Counselling day

Well actually not only is it counselling day, it’s also GQ meeting day! Hooray! I think the last one was in June, and I’ve missed these meetings. However the missing meetings did give me the chance to get to know S better, so I guess every cloud has a silver lining.

Today I’ve tried to stack a few things in between the two meetings. Optometrist, lunch with old work friends and a new bike light. But it’s a pretty wet day and traffic is already jammed up. I should make counselling on time though as my plan was to be an hour early so I could get a coffee and have a think. 

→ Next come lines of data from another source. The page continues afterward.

## AlTaO4(001)/orthorhombic BaTiO3(100), coincidence cell 2
ML-r²SCAN+rVV10 with HSE06 band edges results
valence band lineup (AlTaO4 measured from BaTiO3): -0.62 eV

## I-42m Cu2CdGeTe4(110) on P-3m1 SnS2(0001)
ML-r²SCAN+rVV10 with HSE06 band edges results
valence band lineup (Cu2CdGeTe4 measured from SnS2): 1.85 eV

## SrO2(001)/Si(110)
ML-r²SCAN+rVV10 with HSE06 band edges results
valence band lineup (SrO2 measured from Si): -0.91 eV

## P-3m1 SnSe2(0001) on P3121 S(10-10)
ML-r²SCAN+rVV10 with HSE06 band edges results
valence band lineup (SnSe2 measured from S): -0.38 eV

## I-42m Zr3GeO8(001) on R3m Sb2TeSe2(0001)
ML-r²SCAN+rVV10 with HSE06 band edges results
valence band lineup (Zr3GeO8 measured from Sb2TeSe2): -3.54 eV

## LiCl(100)/Ca3WO6(10-1)
ML-r²SCAN+rVV10 with HSE06 band edges results
valence band lineup (LiCl measured from Ca3WO6): -0.62 eV

## MgSc2S4(100)/Ca2Nb2O7(110)
ML-r²SCAN+rVV10 with HSE06 band edges results
valence band lineup (MgSc2S4 measured from Ca2Nb2O7): 0.42 eV

## I4/m XeIF7(112) on Pnma SrV2O6(001)
ML-r²SCAN+rVV10 with HSE06 band edges results
valence band lineup (XeIF7 measured from SrV2O6): -1.22 eV

## orthorhombic BiVO4(010)/Tl2PtCl6(111)
ML-r²SCAN+rVV10 with HSE06 band edges results
valence band lineup (BiVO4 measured from Tl2PtCl6): -0.65 eV

## Ca4P2O(001)/ZnGa2O4(100)
ML-r²SCAN+rVV10 with HSE06 band edges results
valence band lineup (Ca4P2O measured from ZnGa2O4): 3.35 eV

## BaPdS2(010)/Zn2SnO4(100) [spinel (110)], coincidence cell 3
ML-r²SCAN+rVV10 with HSE06 band edges results
valence band lineup (BaPdS2 measured from Zn2SnO4): 1.59 eV

## TaRuSb(110)/PbTe(110)
ML-r²SCAN+rVV10 with HSE06 band edges results
valence band lineup (TaRuSb measured from PbTe): 0.32 eV

## Mg2Sn(110)/LiF(100)
ML-r²SCAN+rVV10 with HSE06 band edges results
valence band lineup (Mg2Sn measured from LiF): 6.85 eV

## AgAlTe2(110)/KCl(110)
ML-r²SCAN+rVV10 with HSE06 band edges results
valence band lineup (AgAlTe2 measured from KCl): 3.47 eV

## hexagonal BN(0001)/MgO2H2(0001)
ML-r²SCAN+rVV10 with HSE06 band edges results
valence band lineup (BN measured from MgO2H2): -0.87 eV

## BeTe(110)/Cs2TeCl6(110)
ML-r²SCAN+rVV10 with HSE06 band edges results
valence band lineup (BeTe measured from Cs2TeCl6): 2.41 eV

formula; space group; method; bulk elastic modulus [GPa]
Sr4CaSn4Ge3; Pm; ML-r2SCAN meta-GGA; 40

Estimates, from a fitted model

For each compound: ML-estimated Debye characteristic temperature [K]; ML-estimated formation enthalpy [eV/at.]; ML-estimated room-temperature thermal conductivity [W/(m K)]; ML-estimated bulk modulus [GPa]
YCu4Ag is 290 -0.22 33.3 113
NaNiPO$_{4}$ (sodium nickel phosphate) is 557 -2.23 3.81 79
YGe$_{2}$Ru$_{3}$ (space group P6$_{3}$/m) is 389 -0.52 11.7 178
DyAl$_{4}$Ti (space group Cmcm) is 473 -0.49 24.6 94
TiGa is 452 -0.48 29.7 116
SrLi2SiSe4 is 249 -1.39 1.50 38.8
CuH6S2O8 (space group P21/c) is 374 -1.14 2.06 29.7
VNiB2 (space group Pnma) is 848 -0.60 34.8 259
DyAs$_{4}$S$_{4}$ (space group P4$_{2}$/n) is 226 -0.73 1.25 33.3
LaOs$_{4}$Si$_{12}$ is 495 -0.43 9.0 185
Te$_{3}$Al$_{0.45}$In$_{0.55}$ is 165 -0.32 0.53 21.0
Sr$_{2}$AgSi$_{3}$ is 337 -0.49 1.99 62
LaInBe is 285 -0.37 4.74 60
LaCuC$_{2}$ (space group Amm2) is 405 -0.21 10.7 109
MnOsAs is 310 -0.16 8.3 164
Ag$_{5}$Sb$_{6}$S$_{6}$ is 178 -0.17 0.53 42.1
Neural-network predictions for known or invented materials

Within ML-DFT-r2SCAN, FeO3Rb (Pnma) is found to have a bulk modulus of 31.0 GPa.
Ge2MoO5 (P21/c) was studied in ML-DFT-r2SCAN, where its bulk modulus equals 15.3 GPa.
In3P5S12 (Cmc21) was studied in ML-r2SCAN+rVV10, where its bulk modulus equals 23.8 GPa.
Within ML-DFT-r2SCAN, Ni9P2Y (F-43m) is found to have a bulk modulus of 192 GPa.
Estimates, from a fitted model

Columns: ML-estimated highest optical mode frequency [cm⁻¹]; ML-estimated Debye temperature [kelvins]; ML-estimated thermal conductivity [W m⁻¹ K⁻¹]; ML-estimated modulus of compression [GPa]
BiSb$_{2}$O$_{3}$F$_{3}$ is 637, 232, 1.11, 43
Rb$_{7}$Hf$_{3}$ClF$_{24}$ is 663, 211, 1.02, 23
BaSm$_{3}$V$_{3}$Mo$_{3}$O$_{22}$ is 984, 331, 2.01, 74
BaNbS$_{3}$ is 400, 234, 2.20, 57
Cs$_{2}$LiBiBr$_{6}$ is 214, 134, 0.271, 16
BrN is 989, 117, 2.03, 7.5
Co$_{3}$Ge$_{2}$S$_{2}$ is 411, 409, 3.03, 120
TbSmO3 is 601, 398, 2.00, 150
POsTe is 446, 388, 12.0, 150
SiC$_{0.99}$N$_{0.01}$ is 884, 1100, 219, 220
Nd$_{10}$Ge$_{8}$O$_{3}$ is 340, 293, 4.03, 90
Rb3V2Rh9 is 288, 207, 10.2, 90
TlNO$_{4}$ is 1401, 191, 1.91, 33
Pt$_{3}$Se$_{4}$ is 228, 221, 19.7, 73
Ca$_{2}$WBeO$_{6}$ is 929, 526, 3.16, 150
Sc$_{9}$C$_{4}$Se$_{6}$N$_{7}$O$_{5}$ is 1885, 292, 4.25, 63
Cu$_{3}$PdS$_{3}$Cl is 390, 254, 1.56, 69
NiSnN$_{2}$ is 676, 474, 24.0, 160
Mn$_{2.98}$Cd$_{0.02}$CoN$_{0.74}$ is 567, 451, 10.4, 150
TaSi is 467, 406, 25.3, 220
Li4H4Ru is 1208, 536, 10.6, 37
Sc2C2 (space group Immm) is 770, 715, 24.3, 160
TiVF$_{9}$ is 887, 287, 1.41, 16
Si0.95Fe3C0.05 is 363, 488, 18.3, 170
Ru$_{0.08}$Pt$_{0.92}$O$_{2}$ is 730, 380, 26.7, 230
Rb2PdCl4 is 328, 163, 1.15, 14
Cu$_{0.85}$Zn$_{0.15}$O is 611, 336, 3.89, 130
KSi$_{3}$TaO$_{9}$ (space group P$\bar{6}$c2, #188) is 1166, 478, 2.66, 78
La$_{2}$Rb$_{3}$Fe$_{2}$Se$_{2}$Cl$_{23}$ is 367, 168, 0.71, 16
cesium tetraiodogallate is 212, 102, 0.454, 10
Eu2Cd2Se5 is 206, 189, 1.28, 52
Ca$_{2.51}$Hf$_{1.49}$Bi$_{3}$ is 204, 181, 1.63, 51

So life in general has been pretty busy this past month. Seriously not enough time to do everything. Major event at work (10,000 people on bikes) followed by audit followed by AGM. Throw in my family and my elderly mum and it’s very busy. Now throw in my double identity and it’s barely under control.

But that’s OK, I am who I am. Even if I haven’t fully defined that yet. And maybe I never will. But right now I’m on the bus. And I’m checking out all the girls. Their hair, their clothes, their look. And I’m still envious. Even though I’m dressed similarly. Long hair, cute dress, ankle boots. So why am I envious? I think it’s because they’re girls. 

Counselling is over for the day. I really like coming to speak with Candy. I never know what to expect, or where the conversation will go. But it always gives me some sense of direction at the end of it. So where am I? I think I’m coming to the conclusion that I am a girl at heart.

Candy mentioned that the first time she saw me, she wasn’t sure of my gender until I told her. I guess if a gender counsellor can’t tell, then I must be in the middle somewhere. I know that there’s still boy in me. That’s probably my lazy side. But I can’t deny it, I love being a girl.

So what do I do? I think I just need to accept that I’m a girl at heart. And then I need to make sure I do everything I can to keep my family safe, happy and together because they’re the most important part of my life.